Friday, October 30, 2009

Legally Raw Bar (or Raw Snickers)- candy

http://www.thedailyrawcafe.com/2007/10/legally-raw-bar.html%20  (check out the picture!)

The Legally Raw Bar (we call it Raw Snickers!)


NOUGAT FILLING

1 cup almonds, unsoaked

1 cup cashews, unsoaked

3 tablespoons honey(I used 4 dates)

1 tablespoon water, or more if needed



CARAMEL

1 cup dates(I used 1/2 cup dates)

1/4 cup maple syrup*(I used 2 TBSP maple syrup)

juice of one half lemon

1 tablespoon coconut oil

¼ teaspoon sea salt

1 cup water(I used less water to make thicker caramel)

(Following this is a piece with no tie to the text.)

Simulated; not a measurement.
{"formula": "CdCN2", "space_group": "R-3m", "property": "core-level shift in X-ray photoemission", "of": {"line": "C 1s", "reference": "graphite, in space group 194"}, "method": {"name": "r²SCAN without spin–orbit coupling, with a core electron taken out of one atom in a supercell of 64 atoms, and the valence electrons relaxed (ΔSCF). Our own script subtracts the reference crystal's result", "program": "VASP 6.6.1, with our DFT code and pydefect 0.10.1 for a charged supercell's images", "known_error": "In our tests on 31 lines of mostly covalent crystals with a gap and no oxygen or halogen, it missed the measured shifts by 0.3 eV on average, usually too high, and by about 0.9 in diamond, AlN and ZnS, while in ionic oxides most shifts were about 1 eV too high."}, "notes": ["The hole leaves the supercell charged. The screening part includes a correction of +0.55 eV for its periodic images, with the electrons' permittivity of 3.2 to 6.0 that our DFT code gives in r²SCAN.", "Counted from the valence band's top, as the known error's measurements of such crystals are too, a shift tells as much of that top as of the atom's charge. Counted from the Fermi level, as most spectra are, the line would lie higher by up to that top's real distance from the conduction band. The top is r²SCAN's, whose error differs between kinds of state, so a small shift between two crystals with unlike tops may be the functional's.", "A positive shift is a higher binding energy than the reference's. The initial-state part is from the level's depth in the ground state, and the screening part is positive where the hole is screened less well than in the reference. Satellites, vibrations and surfaces are left out.", "The level's depth is from the crystal's own cell, and the screening part from two runs of the supercell with the same settings, with the hole and without. There the hole's atom is a species of its own, and the others may have softer PAW files.", "The reference was calculated at its measured structure.", "The remaining notes are on the crystal's structure and ground state.", "The gap in r²SCAN is typically 20 to 30% too narrow, by our tests."], "structure": {"cell": {"a": 3.547, "c": 14.548}, "sites": [["Cd", "3a", 0, 0, 0], ["C", "3b", 0, 0, 0.5], ["N", "6c", 0, 0, 0.4156]], "relaxed_in": "r²SCAN", "starting_structure": "a measured one from the Crystallography Open Database"}, "values": {"binding_energy_from_the_valence_band_top_eV": 285.5, "binding_energy_shift_eV": 1.1, "initial_state_part_eV": 0.2, "screening_part_eV": 0.89, "counted_from": "the valence band's top", "reference_counted_from": "the Fermi level"}, "ground_state": {"method": "r²SCAN", "program": "our DFT code", "energy_above_hull_meV_per_atom": 0, "magnetic_order": "none"}, "run_times": {"this_property": ["Our DFT code, r²SCAN DFPT permittivity and Born charges with their ground state (4 atoms, 320 k-points): 42 s on 4 vCPUs (Intel Xeon).", "pydefect, image-charge correction: 2 s on 4 vCPUs (AMD EPYC).", "Its runs, timed or not, include those on its reference."]}}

MILK CHOCOLATE(I used 1cup GFCF chocochips melted with scant 3 TBSP of almond milk and stir lots!)

1 cup cocoa powder

1 cup maple syrup*

½ cup coconut oil

¼ cup water


Soak dates in the water and lemon juice for an hour. Reserve soaking water. Meanwhile, make nougats.

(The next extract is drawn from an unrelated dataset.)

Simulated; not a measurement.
{"formula": "Al4SbAs3", "space_group": "P-43m", "property": "Pockels effect", "method": {"name": "r²SCAN perturbation theory for χ⁽²⁾, the Raman tensors and the Born charges, and r²SCAN+rVV10 finite displacements for the vibrations at Γ, in a clamped cell at 0 K and at low optical frequency", "program": "The DFT code, with our own scripts for combining those by Veithen, Gonze and Ghosez's formula", "known_error": "In our tests on three crystals whose gaps in r²SCAN are under 1.5 eV, CdSe's r was 0.9 times the measured one, GaAs's 1.4 times, and CuCl's had the wrong sign."}, "notes": ["r is in Voigt's notation, with x, y and z along a, b and c. Symmetry gives the entries that aren't listed, and all change sign in the inverted crystal.", "Each largest value is over all polarisations of the light and directions of the field. The field's sense, which isn't given, is the one that makes r positive, and its parts' signs follow that.", "A field E changes the refractive index n by −n³rE/2.", "A direction in square brackets is a lattice vector's.", "The values leave out spin–orbit coupling.", "The remaining notes are on the crystal's structure and ground state.", "Without spin–orbit coupling, a narrow gap in r²SCAN+rVV10 of a compound of Sb, Te, Hg or Tl can be too wide as well as too narrow.", "With spin–orbit coupling a gap in r²SCAN+rVV10 is usually too narrow, so it needn't be nearer the real one than the gap without."], "structure": {"cell": {"a": 5.79}, "sites": [["Al", "4e", 0.2591, 0.2591, 0.2591], ["Sb", "1a", 0, 0, 0], ["As", "3c", 0, 0.5, 0.5]], "relaxed_in": "r²SCAN+rVV10", "starting_structure": "an ordered model of a disordered alloy, made by putting other elements into a structure from the Materials Project or the Crystallography Open Database and relaxing it with the learned potential PET-OMat"}, "values": {"largest_r_pm_per_V": 1.04, "largest_n3r_pm_per_V": 27.3, "largest_n3r_over_the_permittivity_along_the_field_pm_per_V": 2.56, "of_the_largest_r": {"light_polarised": "along [111]", "field": "along [111]", "electrons_part_pm_per_V": 1.87, "ions_part_pm_per_V": -0.82, "clamped_permittivity_along_the_field": 10.7, "vibrations_that_give_most": [{"frequency_cm-1": 347, "part_pm_per_V": -0.75, "kinetic_energy": "77% on Al and 17% on As"}]}, "r_pm_per_V": {"r41": 0.9}, "electrons_parts_pm_per_V": {"r41": 1.62}, "ions_parts_pm_per_V": {"r41": -0.71}, "refractive_index": 2.969}, "ground_state": {"method": "r²SCAN+rVV10", "program": "dft", "energy_above_hull_meV_per_atom": 30, "magnetic_order": "none"}, "notes_on_the_results": {"notes": ["The electrons' response keeps r²SCAN's own gap, which is about 1.1 eV on its k-mesh, though a mesh can miss the band edges. The cell is clamped, as above its acoustic resonances, so the part that a piezoelectric strain adds is left out.", "The product n³r is largest for about the same light and field as r.", "The ratio of n³r to the clamped permittivity along the field is largest for about the same light and field as r."]}, "run_times": {"this_property": ["r²SCAN DFPT Raman tensors and χ⁽²⁾ with their ground state (8 atoms, 4×4×4 k-mesh, 8×8×8 k-mesh for the density and further k-points of its own for the field's response): 1.7 min on 16 vCPUs (AMD EPYC).", "r²SCAN+rVV10 finite-difference Γ-point phonons with their ground state (8 atoms, 108 k-points): 20 s on 16 vCPUs (AMD EPYC).", "r²SCAN DFPT permittivity and Born charges with their ground state (8 atoms, 108 k-points, 500-point k-mesh for the density and further k-points of its own for the field's response): 38 s on 4 vCPUs (AMD EPYC).", "Together these used 35 vCPU-minutes."]}}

In a coffee grinder, grind cashews into a fine powder(If you like a nuttier version you can use a food processor and the nuts will be fine, but not powdered). Remove. Process the almonds into a fine powder. Place nut powders in a large bowl. Add honey and water. Stir until mixture is a thick paste-like consistency. Form nougat into miniature candy pieces. Place nougat pieces on a plate and put in the freezer for an hour.

To make the caramel, process soaked dates, coconut oil and sea salt in a blender.

Using soaking water one tablespoon at time, blend until you achieve a thick creamy mixture. Spread caramel on top of nougat pieces and return the candy to the freezer while you make the chocolate. In a large bowl, whisk cocoa powder, maple syrup, coconut butter and water together until smooth and creamy. Pour chocolate over candy pieces and freeze an additional hour or until chocolate sets hard.

Yield: 15-20 candy pieces

1 comment:

  1. Made just the nut nougat squares with macadamias and almonds and dipped them in plain melted chocolate and refrigerate to harden and they tasted like boxed chocolates! YUM!